The Bay(cardi) State

For the love of God, Massachusetts, allow liquor stores to sell alcohol on Sundays

Puritans and history buffs alike will soon celebrate the 300th birthday of one of America’s greatest eighteenth century firebrand preachers, Jonathan Edwards. But it seems that Massachusetts has only begun its own Great Awakening, with a proposal to repeal some of Edwards’ favorite blue laws still on the books. Created by paternalistic do-gooders who simultaneously serve as legislators, blue laws are those bastions of moral purity, those pesky legal devices that regulate amusements and “immoral” activity—often keeping alcohol locked-up for certain hours or days. On Tuesday, the brave souls of the House Ways and Means Committee approved a bill that would reverse Massachusetts’ blue law that forbids the selling of alcohol on Sundays. On Wednesday, the House voted 87 to 64 to keep the restriction on alcohol sales on the books. But the measure will return to the floor next week, and at least 12 legislators should hear the pleas of the hordes of college students in the state of Massachusetts and the cries of everyone who believes in the separation of church and state.

The fact that convenience and liquor stores do not sell booze on Sunday has earned the chagrin of Harvard’s thirsty collegiates by leaving them high and dry in front of a television broadcasting what turns out to be an exceptionally less interesting football game without a six-pack accompaniment. Smart college students who have learned to plan ahead, stocking up on the sauce just before the Sabbath, may well have figured out how to flout legislators. But buying their juice early and downing it the following day forces them to make an extra effort on Saturday night—carrying twice as much back from Louie’s and killing their buzz. And if students aren’t able to think ahead, they face some of the longest known beer runs—to states like New Hampshire, where hooch runs free no matter the time or day.

These border states have taken advantage of Massachusetts’ antiquated moral rectitude by cashing in on the additional tax revenues of Sunday alcohol sales, capturing currency that would have otherwise lined Massachusetts’ drained coffers. To prevent this Sunday run for the border, legislators have already tempered the blue law with some economic sense. Angry that New Hampshire quickly usurped the Sunday market for alcohol, Massachusetts enacted a law allowing the Sunday sale of alcoholic beverages within 10 miles of the New Hampshire border. And as the law stands, while Sunday sales are verboten for most of the year, the Sundays between Thanksgiving and New Years are excluded from the rule. The logic is divine: Massachusetts and convenience store owners clearly stand to lose revenue because of an antiquated blue law, so they poke a few holes in it during high-flow times.

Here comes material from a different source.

atom next to Ge"}], "method": {"slab": "The slab has 7 atomic layers, and was built at the bulk's r²SCAN+rVV10 lattice constants. Its lowest two layers are held, as is the underside's ending of H. The top's reconstruction and cover were chosen, and weren't tested against others. For this record DFT relaxed all but the 64 held atoms of the slab's 160 (Ge₂Si₁₁₀H₄₈), in a periodic cell of 15.37 by 15.37 Å at 90° (2.36 nm²) that is 25 Å high. Any DFT that went into making the slab beforehand, as for its lattice constants, was done in our DFT code, another plane-wave PAW code.", "dft": "Plane-wave PAW DFT in VASP 6.6.1, with a cutoff of 500 eV, the single k-point (0.25, 0.25), Gaussian smearing of 0.02 eV and a dipole correction. Each gas is one molecule in a box, at the same cutoff. The PAW datasets are VASP's Cl_h, Ge_d, H_GW and Si, whose projectors are applied in real space on slabs. Structures were converged on r²SCAN+rVV10's own forces, to 0.03 eV/Å unless a doubt says otherwise, by our optimiser, in which a learned potential only chooses the next point. Each energy is then a single point from a fresh start, with its total moment held at a whole number. Where a closed shell on a slab had orbitals that polarise easily, or a narrow gap, a start with opposed moments was tried too, and a triplet if that won, if the gap was narrow or, in r²SCAN+rVV10, if one atom had filled and empty levels close together. A molecule with a small gap was tried at other total moments. Other methods began from r²SCAN+rVV10's moments, and on a slab kept an open shell's total. The lowest state is given, and that search can miss a lower one. The values in HSE06-D3(BJ), rev-vdW-DF2 and RPBE are such single points on r²SCAN+rVV10's structures, and not those methods' own minima or saddles. RPBE has no dispersion term, so can put a state that dispersion binds, as it does a large adsorbed molecule, far too high. Short launches in RPBE start each run, seed its spins, and print the charges of r²SCAN+rVV10's orbitals, which they then hold still. Their energies and forces, of which VASP can warn, aren't used.", "search": "Paths were searched with the potential PET-MAD (PET-MAD-S 1.6, learned from r²SCAN without spin), with D3(BJ) added. From 1 choice of reacting atoms it relaxed 112 poses with the bonds half made, tried to climb from 21 of them to saddles, and drove the bonds from 10 other starts, and found 21 paths, repeats included. 3 of the lowest paths were then tried in DFT. The record gives one that runs downhill from the gas if there is one, and otherwise the lowest, preferring those without side reactions. Each saddle has a negative curvature in DFT, and was followed down on both sides. A lower path, or another reaction altogether, may exist. Any barrier between the gas and the path's start wasn't searched for in DFT.", "clusters": "A value “on a cluster” is the slab's in HSE06-D3(BJ), plus the named method's less HSE06-D3(BJ)'s on H10Cl2Ge3Si2, which is cut from each structure around the reacting atoms, with H on its 8 cut bonds. A gas is its own cluster. Those runs are PySCF's, all-electron and scalar-relativistic (X2C), with density fitting and no counterpoise correction. The functionals are in x2c-TZVPPall with added diffuse functions, and the VV10 and rVV10 terms are evaluated on densities that were converged without them. CCSD(T) is on restricted Hartree–Fock orbitals in x2c-TZVPPall, with a frozen core, and without the empty natural orbitals that MP2 and HSE06 hardly fill. MP2 adds those orbitals and the step to x2c-QZVPPall with diffuse functions, without extrapolating. Whatever the cluster leaves out, such as most of a molecule's binding by dispersion, stays the hybrid's. As a test of the cut, the change from r²SCAN+rVV10 to HSE06-D3(BJ) in the barrier differs by 0.01 eV between cluster and slab, or 1% of that value. In six other cases, ωB97M-V's values on a cluster lay a mean 0.07 eV (6%) from its values on the whole slab in our DFT code, mostly binding more, and 0.19 eV (25%) for one adsorption.", "zero_point_terms": "They are harmonic, from the vibrations of 9 atoms at and around the reacting bonds, with all the others held."}, 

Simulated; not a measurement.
{"material": "amorphous Si₃N₄", "defect": "Si in place of N", "method": "These results are calculated by density functional theory, in the hybrid HSE06 unless a key names another functional. The film is modelled by 6 periodic cells, with no surface, which were chosen from 32 for a low energy, a wide gap and few dangling bonds. First learned NEP potentials quenched them from the melt at about 20 K/ps and a chosen density, with springs against gas molecules, and the learned PET-MAD-S 1.6 annealed those. r²SCAN then aged each by keeping whichever of over 100 local disturbances lowered it, and r²SCAN+rVV10 relaxed it to zero stress. Plain r²SCAN then relaxed its atoms once more. Each site is a random N atom of a cell. The film only relaxes about the defect, and isn't melted or annealed with it, so an impurity that was there during growth may be bonded otherwise. Our plane-wave PAW DFT code relaxed each charge at fixed volume and spin, first in r²SCAN (500 eV) from distorted starts and from the neighbouring charges' structures, and then in HSE06 (450 eV) from the best of those, at Γ. Spin–orbit coupling and zero-point motion are left out. Charged cells have Kumagai and Oba's correction, and vertical levels that of Gake et al., both in our own code, with the film's dielectric constants from perturbation theory in r²SCAN, at Γ in one to three of its cells.", "known_error": "In our tests, mostly on vacancies, H and main-group guests in oxides and nitrides, a site's thermodynamic level in HSE06 moved by 0.05 eV in VASP at the same structures (root mean square), by 0.2 in a cell four times as large, and by 0.2 with 60% more starts, which moved a mean of six sites by 0.1. Most hardly moved, and a few by 1 eV or more. Those starts moved HSE06's vertical levels by 0.4 eV, and formation energies in both HSE06 and r²SCAN by 0.2, apart from two sites in Si₃N₄. Where we compared them, HSE06's gaps of such cells lay from about 1.5 eV under measured ones (SiO₂ and AlN) to about 1 over (Nb₂O₅), so whether a level near an edge is in a real film's gap isn't settled.", "check_against_measurements": "We found no measured level of an identified defect in an amorphous nitride. In HSE06, eleven vertical levels in amorphous oxides were 0.9 eV from measured absorption, photoemission and detrapping energies (root mean square), which misses our bar of 0.6, though an absorption also has the attraction that these leave out. The error in a change was 1.2 eV, against 2.1 for predicting none. HSE06's thermodynamic levels in two silicate glasses failed against redox potentials in melts: under 80% of pairs were in order, and changes were worse than predicting none. A melt compensates each charge and these cells don't, and the errors follow the defect's charge, by about 1 eV for each unit.", "warnings": ["Some of these results are doubtful; see the notes after them."], "definitions": "A level is the Fermi level at which two relaxed charges are equal in energy, whatever barrier lies between them. A vertical level keeps the atoms of its first charge, and has no attraction between electron and hole. Each method's edges are its own highest filled and lowest empty levels of the same cell with nothing added. They can be tail states, and they and the film's own traps can lie on the miscoordinated atoms that a fast quench leaves. U is the level at which a charge gains an electron less that at which it loses one. It is given only at sites where every carrier is on or beside the defect, so its mean needn't be the difference of the mean levels. A carrier counts as spread if under about half of it lies in a sphere of 15 atoms' volume. So small a cell can't hold a shallow, hydrogen-like state. A state with no unpaired electron is spin-restricted. Each method has its own state of each charge, which is the lowest that it found, except that one with a spread carrier has to be 0.7 eV lower to count, and one with a carrier trapped elsewhere 0.5 eV. Charges that weren't tried can be lower, as the film itself can trap further carriers. A bond is any contact within 0.45 Å of the covalent radii's sum that no third atom bridges at over 80°. Formation energies have the Fermi level at the method's own valence edge, and exchange atoms with Si and N₂ molecules. They leave out what the glass itself gained, where undoing the defect shows a gain. An atom's spin or share is that in its Voronoi cell.", "charges_tried": ["+2", "+1", "0", "−1"], "site": "2 of 6", "place_angstrom": [9.88, 0.44, 2.74], "bonds_of_the_N_that_was_there_in_r2scan": "Si at 1.64, Si at 1.65 Å", "the_host_cells_atoms_by_number_of_bonds_in_r2scan": {"N": {"2": 1, "3": 60, "4": 3}, "Si": {"4": 46, "5": 2}}, "structure_before_relaxing_made_from_the_r2scan_host": {"lattice_angstrom": [[10.619, -0.158, -0.106], [-0.158, 10.69, -0.141], [-0.106, -0.141, 10.479]], "positions_angstrom": {"N1": [0.55, 4.46, 7.62], "N2": [4.6, 6.64, 1.6], "N3": [0.06, 0.04, 9.48], "N4": [8.17, 7.61, 5.54], "N5": [5.01, 1.41, 7.91], "N6": [9.99, 6.92, 7.73], "N7": [3.79, 0.19, 2.84], "N8": [1.54, 6.43, 2.78], "N9": [5.34, 2.45, 2.53], "N10": [9.63, 4.79, 9.61], "N11": [8.57, 9.39, 0.23], "N12": [2.85, 2.61, 3.83], "N13": [8.96, 4.4, 1.33], "N14": [6.06, 8.9, 1.23], "N15": [9.39, 5.34, 3.94], "N16": [0.97, 1.73, 7.36], "N17": [8.9, 1.53, 7.37], "N18": [7.3, 2.91, 9.3], "N19": [1.65, 4.62, 5.12], "N20": [2.07, 8.1, 8.61], "N21": [0.48, 9.07, 1.73], "N22": [0.34, 3.34, 2.8], "N23": [2.88, 5.61, 7.9], "N24": [4.03, 3.67, 6.18], "N25": [1.42, 6.94, 6.08], "N26": [4.28, 9.87, 5.14], "N27": [3.47, 9.45, 0.34], "N28": [5.15, 1.53, 4.97], "N29": [1.36, 10.52, 4.1], "N30": [-0.05, 8.21, 4.43], "N31": [8.09, 2.64, 3.16], "N32": [10.11, 2.69, 4.92], "N33": [9.4, 1.93, 0.3], "N34": [3.03, 3.09, 8.62], "N35": [6.72, 2.96, 6.47], "N36": [8.3, 8.12, 2.8], "N37": [1.63, 1.11, 1.49], "N38": [6.93, 7.29, 7.66], "N39": [3.98, 5.3, 3.74], "N40": [2.85, 8.22, 4.15], "N41": [4.43, 7.19, 9.51], "N42": [4.89, 9.41, 8.45], "N43": [5.58, 4.73, 8.1], "N44": [5.77, 7.71, 4.06], "N45": [2.2, 6.57, 0.4], "N46": [4.1, 1.62, 0.25], "N47": [9.72, 0.06, 5.54], "N48": [6.36, 5.55, 5.37], "N49": [7.35, 0.08, 9.34], "N50": [6.81, -0.2, 6.52], "N51": [6.74, 5.3, 2.7], "N52": [0.83, 9.57, 6.78], "N53": [7.0, 0.95, 1.13], "N54": [2.98, 3.95, 1.55], "N55": [4.83, 7.48, 6.45], "N56": [7.17, 5.92, -0.07], "N57": [9.87, 6.99, 0.83], "N58": [8.34, 4.55, 7.32], "N59": [5.41, 4.22, 0.36], "N60": [8.78, 9.35, 7.65], "N61": [2.68, 0.18, 8.81], "N62": [6.59, 10.54, 3.47], "N63": [0.72, 2.88, 10.04], "Si64": [0.19, 9.79, 5.16], "Si65": [4.62, 8.1, 0.63], "Si66": [0.58, 10.62, 2.52], "Si67": [3.36, 0.32, 1.18], "Si68": [1.91, 2.86, 2.38], "Si69": [5.16, 2.37, 6.41], "Si70": [6.01, 0.01, 8.06], "Si71": [3.22, 4.07, 4.69], "Si72": [8.54, 7.73, 7.23], "Si73": [5.89, 0.03, 5.09], "Si74": [6.84, 1.52, 2.72], "Si75": [4.31, 8.19, 5.04], "Si76": [7.69, 1.59, 10.31], "Si77": [8.51, -0.06, 6.72], "Si78": [5.98, 5.63, 1.19], "Si79": [5.6, 5.83, 3.87], "Si80": [3.21, 9.35, 9.07], "Si81": [0.13, 4.29, 4.31], "Si82": [1.45, 7.29, 4.33], "Si83": [6.7, 8.83, 2.92], "Si84": [3.69, 1.57, 9.02], "Si85": [9.71, 1.98, 3.33], "Si86": [8.93, 9.93, 9.21], "Si87": [9.95, 3.58, 0.15], "Si88": [8.23, 4.39, 2.87], "Si89": [1.65, 5.39, 6.66], "Si90": [4.47, 3.08, 1.15], "Si91": [3.94, 4.32, 7.79], "Si92": [1.3, 3.11, 8.44], "Si93": [10.22, 1.64, 6.21], "Si94": [6.99, 10.07, 0.37], "Si95": [4.25, 1.71, 3.57], "Si96": [9.39, 8.5, 1.46], "Si97": [3.05, 5.73, 2.02], "Si98": [9.09, 7.19, 4.14], "Si99": [6.51, 7.19, 5.89], "Si100": [0.37, 1.46, 0.15], "Si101": [1.14, 0.17, 8.07], "Si102": [8.85, 5.76, 0.32], "Si103": [7.93, 2.86, 7.65], "Si104": [2.77, 6.66, 9.3], "Si105": [0.94, 7.31, 1.36], "Si106": [5.31, 7.75, 8.09], "Si107": [6.71, 4.64, 6.7], "Si108": [2.96, 9.94, 4.0], "Si109": [6.38, 4.36, 9.57], "Si110": [0.9, 7.96, 7.35], "Si111": [9.78, 5.19, 8.0], "Si112": [9.88, 0.44, 2.74]}}, "gap_in_hse06_ev": 4.48, "gap_in_r2scan_ev": 3.59, "levels": [{"charges": "+2/+1", "above_valence_edge_in_hse06_ev": 1.36, "below_conduction_edge_in_hse06_ev": 3.12, "above_valence_edge_in_r2scan_ev": 0.83}, {"charges": "+1/0", "above_valence_edge_in_hse06_ev": 2.77, "below_conduction_edge_in_hse06_ev": 1.71, "above_valence_edge_in_r2scan_ev": 2.06, "notes_on_hse06": ["Here the spin changes on the atoms beside the Si, and hardly on the Si itself."]}, {"charges": "0/−1", "above_valence_edge_in_hse06_ev": 2.24, "below_conduction_edge_in_hse06_ev": 2.24, "above_valence_edge_in_r2scan_ev": 1.7, "notes_on_hse06": ["Here the spin changes on the atoms beside the Si, and hardly on the Si itself."]}, {"charges": "+1/−1", "above_valence_edge_in_hse06_ev": 2.51, "below_conduction_edge_in_hse06_ev": 1.97, "above_valence_edge_in_r2scan_ev": 1.88}], "vertical_levels": [{"from_charge": "+2", "to_charge": "+1", "above_valence_edge_in_hse06_ev": 2.26, "below_conduction_edge_in_hse06_ev": 2.21}, {"from_charge": "+1", "to_charge": "+2", "above_valence_edge_in_hse06_ev": 0.48, "below_conduction_edge_in_hse06_ev": 3.99}, {"from_charge": "−1", "to_charge": "0", "above_valence_edge_in_hse06_ev": 1.5, "below_conduction_edge_in_hse06_ev": 2.98}], "u_by_charge_in_hse06_ev": {"+1": 1.41, "0": -0.53}, "states_in_hse06": [{"charge": "+2", "unpaired_electrons": 1, "carriers": "on or beside the defect", "lowest_of_the_charges_tried_at_fermi_levels": "below 1.36 eV", "formation_energy_in_r2scan_ev": 2.46, "correction_included_in_hse06_ev": 1.06, "bonds_of_the_added_Si": "N at 1.89, Si at 2.21, Si at 2.33 Å", "new_bonds_between_anions": ["N47–Si112 at 1.89 Å"], "atoms_with_most_spin": [{"atom": "Si112", "spin": 0.48}, {"atom": "N62", "spin": 0.13, "from_the_added_atom_angstrom": 2.5, "bonds": "Si at 1.74, Si at 1.86, Si at 1.99 Å"}], "unpaired_electrons_tried_in_either_method": [1, 3], "starts": {"HSE06": 2, "r²SCAN": 12}, "largest_force_ev_per_angstrom": 0.032, "relaxed_positions_of_atoms_that_moved_over_0.15_angstrom": {"N31": [7.96, 2.82, 3.19], "N32": [10.05, 2.86, 5.01], "N33": [9.42, 1.89, 0.47], "N47": [9.69, 0.01, 5.33], "Si66": [0.65, 10.47, 2.55], "Si85": [9.58, 2.26, 3.42], "Si112": [9.32, 0.07, 3.48]}}, {"charge": "+1", "unpaired_electrons": 0, "carriers": "on or beside the defect", "lowest_of_the_charges_tried_at_fermi_levels": "above 1.36 eV and below 2.51 eV", "formation_energy_in_r2scan_ev": 3.28, "correction_included_in_hse06_ev": 0.32, "bonds_of_the_added_Si": "N at 2.03, Si at 2.19, Si at 2.27 Å", "new_bonds_between_anions": ["N47–Si112 at 2.03 Å"], "other_minima": [{"uncorrected_energy_over_this_in_hse06_ev": 0.12, "unpaired_electrons": 0}], "unpaired_electrons_tried_in_either_method": [0, 2], "starts": {"HSE06": 3, "r²SCAN": 21}, "largest_force_ev_per_angstrom": 0.021, "relaxed_positions_of_atoms_that_moved_over_0.15_angstrom": {"N31": [7.99, 2.78, 3.18], "N33": [9.43, 1.89, 0.48], "N47": [9.7, 0.03, 5.3], "Si85": [9.64, 2.22, 3.37], "Si112": [9.34, 0.05, 3.29]}}, {"charge": "0", "unpaired_electrons": 1, "carriers": "on or beside the defect", "formation_energy_in_r2scan_ev": 5.34, "bonds_of_the_added_Si": "N at 1.72, Si at 2.31, Si at 2.31, Si at 2.40 Å", "new_bonds_between_anions": ["N62–Si112 at 1.72 Å"], "atoms_with_most_spin": [{"atom": "Si66", "spin": 0.41, "from_the_added_atom_angstrom": 3.4, "bonds": "N at 1.72, N at 1.76, N at 1.87 Å"}, {"atom": "Si74", "spin": 0.14, "from_the_added_atom_angstrom": 2.3, "bonds": "N at 1.71, N at 1.72, N at 1.77, Si at 2.31 Å"}], "other_minima": [{"uncorrected_energy_over_this_in_hse06_ev": 0.05, "unpaired_electrons": 1}], "unpaired_electrons_tried_in_either_method": [1], "starts": {"HSE06": 2, "r²SCAN": 19}, "largest_force_ev_per_angstrom": 0.038, "relaxed_positions_of_atoms_that_moved_over_0.15_angstrom": {"N9": [5.24, 2.63, 2.56], "N13": [9.11, 4.59, 1.3], "N14": [6.05, 8.9, 1.46], "N31": [8.08, 3.05, 3.11], "N33": [9.39, 1.94, 0.46], "N36": [8.36, 7.92, 2.77], "N44": [5.69, 7.51, 4.11], "N49": [7.51, 0.26, 9.2], "N53": [6.84, 1.18, 1.01], "N57": [9.92, 7.08, 0.6], "N62": [6.85, 9.86, 4.04], "Si70": [6.07, 0.08, 8.19], "Si73": [5.88, -0.12, 5.24], "Si74": [6.84, 1.99, 2.58], "Si83": [6.71, 8.47, 3.05], "Si85": [9.53, 2.13, 3.42], "Si88": [8.34, 4.69, 2.8], "Si94": [7.19, 10.21, 1.12], "Si102": [8.88, 5.82, 0.18], "Si112": [8.1, 0.2, 3.34]}}, {"charge": "−1", "unpaired_electrons": 0, "lowest_of_the_charges_tried_at_fermi_levels": "above 2.51 eV", "formation_energy_in_r2scan_ev": 7.04, "correction_included_in_hse06_ev": 0.07, "bonds_of_the_added_Si": "N at 1.72, Si at 2.22, Si at 2.29, Si at 2.36 Å", "new_bonds_between_anions": ["N62–Si112 at 1.72 Å"], "other_minima": [{"uncorrected_energy_over_this_in_hse06_ev": 0.26, "unpaired_electrons": 0}], "unpaired_electrons_tried_in_either_method": [0], "starts": {"HSE06": 2, "r²SCAN": 11}, "largest_force_ev_per_angstrom": 0.025, "relaxed_positions_of_atoms_that_moved_over_0.15_angstrom": {"N9": [5.22, 2.66, 2.56], "N11": [8.49, 9.52, 0.32], "N13": [9.12, 4.62, 1.31], "N14": [6.02, 8.9, 1.47], "N21": [0.4, 9.16, 1.82], "N26": [4.19, 9.78, 5.23], "N31": [8.14, 2.96, 3.02], "N33": [9.4, 1.96, 0.45], "N36": [8.34, 7.91, 2.79], "N44": [5.67, 7.49, 4.11], "N49": [7.53, 0.29, 9.17], "N50": [6.79, -0.11, 6.67], "N53": [6.81, 1.21, 0.97], "N57": [9.92, 7.14, 0.61], "N62": [6.76, 9.81, 4.1], "Si66": [0.52, 10.77, 2.59], "Si70": [6.08, 0.09, 8.21], "Si73": [5.83, -0.13, 5.28], "Si74": [6.8, 1.98, 2.56], "Si83": [6.68, 8.47, 3.06], "Si88": [8.34, 4.61, 2.8], "Si94": [7.15, 10.25, 1.17], "Si102": [8.89, 5.86, 0.19], "Si112": [7.9, 0.26, 3.41]}}], "notes_on_the_results": {"warnings": ["In Si₃N₄, in both HSE06 and r²SCAN, a longer search lowered a few sites of defects in place of N by 2 eV or more, as the network rebonded about them, so these formation energies are the least settled."]}}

When the topic of nonsensical governance of commodities is on the floor of the legislature again next week, there’s another issue students would benefit to see debated: the ban on selling liquor in grocery stores. While Californians can enjoy the privilege of buying their Smirnoff in any Safeway, Massachusetts citizens, and the students that dwell seasonally within its drier-than-thou borders, are denied this convenience.

Would Massachusetts’ hoped-for law changes turn the beloved Commonwealth into a sordid collection of hussies and miscreants? Alas, no. The legislature has already diluted their supposed morals with necessary pragmatism, and the world has not come to an end. This time, Massachusetts must stop flagellating itself, let its people both consume and buy liquor on Sunday, and make some easy cash.

And for those last vestiges of Puritanism, those high-flying souls who might encourage the legislature to keep the law on the books, there is an even more important point. God surely would have wanted residents of Massachusetts to be able to buy alcohol on Sunday. Because whether you have worked hard all week at the office, studyied all week at Lamont or spent six days creating the universe, there’s nothing better than kicking back with a Brewski.